Children learn not to make the mistakes of their parents, so often end up acting like their grand-parents, who they hardly know. Classic examples include German transformation from hyper-transformation from victims to victors and East European transformation from communists to capitalists.

The current cycle can best be compared schematically with its three predecessors.

Burst bubbles

That Millennium bubble burst in 1902 amid euphoria that the current favourites can grow ad infinitum at a time of extreme over-valuation. Railroads were the hottest new technology. This is often a period of intense take-over activity financed with over-valued paper, rather than cash. In 1902 Life magazine published a famous cartoon. Q: Who made the world, Charles? A: God made the world in 4004 BC, but it was reorganised in 1901 by James J. Hill, J. Pierpoint Morgan, and John D. Rockefeller.
1929 has become part of the folk memory, so needs little comment here beyond mentioning that the hot technologies were autos, radio and electricity and the favourite form of financial engineering was the pyramid investment company.

The Go-Go Years which peaked in 1968 were led by conglomerates such as International Telephone & Telegraph, Ling-Tempco-Vought, Litton Industries and Reliance Group. Computer hardware was then the hot technology.

This Millennium Bubble similarly combined the hot technology of internet with a take-over boom of which the $180Bn. merger between AOL and Time-Warner was the record. The bubble burst for the majority of companies as represented by the Value Line index, which halved. On average in the three previous cycles this stage caused a decline of -42% over 1.7 years, which is similar to the -47% fall over 2.5 years this time. However the average was exceptionally depressed because the second cycle combined both bursting bubbles, typical of phase 1 and financial accidents, otherwise in phase 3.

Secondary peaks

After a mild slowdown in the first cycle, accelerating economic recovery drove a new bull market, but this lacked the euphoria of its predecessor and had difficulty exceeding previous peaks because investors were beginning to become more cautious and therefore unwilling to justify extreme over-valuation. This bull market was overshadowed by a real estate boom, boosted by reconstruction after the San Francisco earthquake in 1906.

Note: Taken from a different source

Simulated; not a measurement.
{"formula": "RbPb3Br7", "space_group": "C2/m", "property": "relaxed structure and formation energy", "method": {"name": "r²SCAN+rVV10", "program": "dft"}, "notes": ["A learned potential took the relaxation's first steps, and DFT finished it. No distortion of lower symmetry was looked for, except any that an order of spins or orbitals brings, so the crystal may be unstable against one.", "The values with spin–orbit coupling rest on a further run, with no atom moved. All the others leave it out. In our tests on four compounds of Pb, formation energies lay 0.12 eV per atom below measured enthalpies on average without the coupling, and 0.03 below with it.", "The hull is built from a list of measured and predicted phases of these elements, in the same method. Most of those were relaxed by a learned potential and then loosely by DFT, which in a few left the potential's cell as it was.", "Without spin–orbit coupling, which lowers free atoms of Tl, Pb, Bi and Po, the cohesive energy is too high.", "A label such as Pb1 counts that element's sites, in the structure's order.", "The formation energy is relative to bcc Rb, fcc Pb and solid Br₂.", "Our list of phases has no other structure of this formula, so none was compared.", "Without spin–orbit coupling, the gap in r²SCAN+rVV10 of a halide of Tl or Pb is typically about 10% too narrow.", "With spin–orbit coupling a gap in r²SCAN+rVV10 is usually too narrow, so it needn't be nearer the real one than the gap without."], "structure": {"cell": {"a": 9.478, "b": 11.106, "c": 7.329, "beta": 106.29}, "sites": [["Rb", "2a", 0, 0, 0], ["Pb", "2b", 0, 0.5, 0], ["Pb", "4h", 0, 0.2717, 0.5], ["Br", "2c", 0, 0, 0.5], ["Br", "4i", 0.3416, 0, 0.2992], ["Br", "8j", 0.1802, 0.2938, 0.2165]], "relaxed_in": "r²SCAN+rVV10", "before_relaxation": {"source": "a calculated one from the Alexandria database", "space_group": "C2/m", "cell": {"a": 9.974, "b": 11.173, "c": 7.648, "beta": 109.8}, "sites": [["Rb", "2a", 0, 0, 0], ["Pb", "2b", 0, 0.5, 0], ["Pb", "4h", 0, 0.271, 0.5], ["Br", "2c", 0, 0, 0.5], ["Br", "4i", 0.3488, 0, 0.2804], ["Br", "8j", 0.1699, 0.2907, 0.2291]]}}, "values": {"formation_energy_eV_per_atom": -1.201, "energy_above_hull_meV_per_atom": 50, "cohesive_energy_eV_per_atom": 3.07, "band_gap_eV": 2.89, "gap_is_direct": false, "least_direct_gap_eV": 3.01, "density_g_per_cm3": 5.68, "volume_Å3_per_atom": 33.66, "magnetic_order": "none", "formation_energy_with_spin_orbit_eV_per_atom": -1.122, "band_gap_with_spin_orbit_eV": 2.41, "least_direct_gap_with_spin_orbit_eV": 2.44, "dimensions_of_bonding": 3, "is_polar": false, "nearest_neighbours_Å": {"Pb–Br": 2.98, "Rb–Br": 3.36}, "neighbours": {"Rb": "8 Br (2 at 3.36, 2 at 3.66 and 4 at 3.82 Å) [4 more Br at 4.43 Å]", "Pb1": "6 Br (2 at 2.98 and 4 at 3.03 Å) [PbBr₆ octahedron, angles 82 to 98°]", "Pb2": "7 Br at 3.02 to 3.24 Å [PbBr₇ pentagonal bipyramid]", "Br1": "2 Pb at 3.02 Å (180° apart) and 2 Rb at 3.66 Å", "Br2": "3 Pb (1 at 2.98 and 2 at 3.10 Å) and 1 Rb at 3.36 Å", "Br3": "3 Pb (1 at 3.03, 1 at 3.05 and 1 at 3.24 Å) and 1 Rb at 3.82 Å"}, "lowest_mixture_of_other_formulas": [{"formula": "RbPb2Br5", "space_group": "I4/mcm", "share_of_atoms": 0.727, "formation_energy_eV_per_atom": -1.324, "structure_is_from": "the Materials Project"}, {"formula": "PbBr2", "space_group": "Pnma", "share_of_atoms": 0.273, "formation_energy_eV_per_atom": -1.055, "structure_is_from": "the Materials Project"}], "energy_above_that_mixture_meV_per_atom": 50}, "notes_on_the_results": {"notes": ["Through its 6 Br, Pb1 shares edges with 4 Pb, and corners with 4 Pb (Pb–Br–Pb 143°). Through its 7 Br, Pb2 shares edges with 5 Pb, and corners with 3 Pb. That count leaves out Rb.", "No moments survive from a start with parallel spins.", "The band gap is indirect, from a point near k = (0.11, 0.78, −0.11) to a point near k = (0, 0.39, 0.5). The least direct gap lies at a point near k = (0, 0.42, 0.5). Here k is in the reciprocal axes of the conventional cell."], "on_the_method": {"known_error": "On compounds with a large volume per atom in our tests, it missed measured formation enthalpies by 0.06 eV per atom and volumes by 1.7% on average. Its competing phases and elements may have used any of our builds. Put on one zero, their energies agreed within 0.13 meV per atom in nine of ten, but about one magnetic run in fifty ended in another state."}}, "run_times": {"relaxation_and_ground_state": ["The learned potential PET-MAD, first guess at the structure, which DFT may not use (11 atoms): 11 s on 4 vCPUs (Intel Xeon).", "r²SCAN+rVV10 single point, 2 runs (11 atoms): 10 s (18 k-points) and 18 s (3×3×3 k-mesh, spin-polarised) on 4 vCPUs (Intel Xeon).", "r²SCAN+rVV10 single point (11 atoms, 5×5×5 k-mesh): 8 s on 16 vCPUs (Intel Xeon).", "r²SCAN+rVV10 relaxation (11 atoms, 3×3×3 k-mesh, 6 steps): 9 s on 16 vCPUs (Intel Xeon).", "r²SCAN+rVV10 single point with band energies, 2 runs (11 atoms, 24 k-points, bands at 69 k-points): 5 to 8 s each on 16 vCPUs.", "r²SCAN+rVV10+SOC single point with band energies, 2 runs (11 atoms, 18 k-points): 5 s (bands at 11 k-points) and 12 s (with a search for the band edges over many further k-points) on 16 vCPUs.", "Together these used 15 vCPU-minutes."]}}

The second cycle differs from the standard pattern because the two down-legs of the bear phase were combined in one Great Crash and Depression. Nevertheless the 1932-1937 bull market has similar characteristics to a secondary peak. Economic activity recovered to its 1929 peak, but the stock market did not. Now conservatively stated, company profits fell -20% short. Now on lower valuations, share prices fell -45% short.

In the third cycle, there was a mild recession before shares rose to their secondary peak at the beginning of 1973. While this was +13% higher in nominal terms, inflation was accelerating, so in real terms it was -8% lower. Market breadth was poor as performance was concentrated in a narrow group of Nifty Fifty growth stocks, while the Value Line index only recovered to two thirds of its initial peak. Once again there was a residential real estate boom.

Similarly in the current cycle, there was a mild recession before shares rose to their secondary peak in 2007 which equalled the first peak. While profits soared +60% higher than the previous peak, share prices only equalled that peak as last time round. Instead investment fashions turned to bonds and real estate, in which a bubble developed. Again there was a real estate boom.

While the latest +82% rise falls substantially short of the +126% rise on average in the previous three cycles, that average is inflated by the near tripling of shares after the Depression. On average these up-legs lasted 3.7 years, so the 4.6 years of the latest phase is modestly longer than average.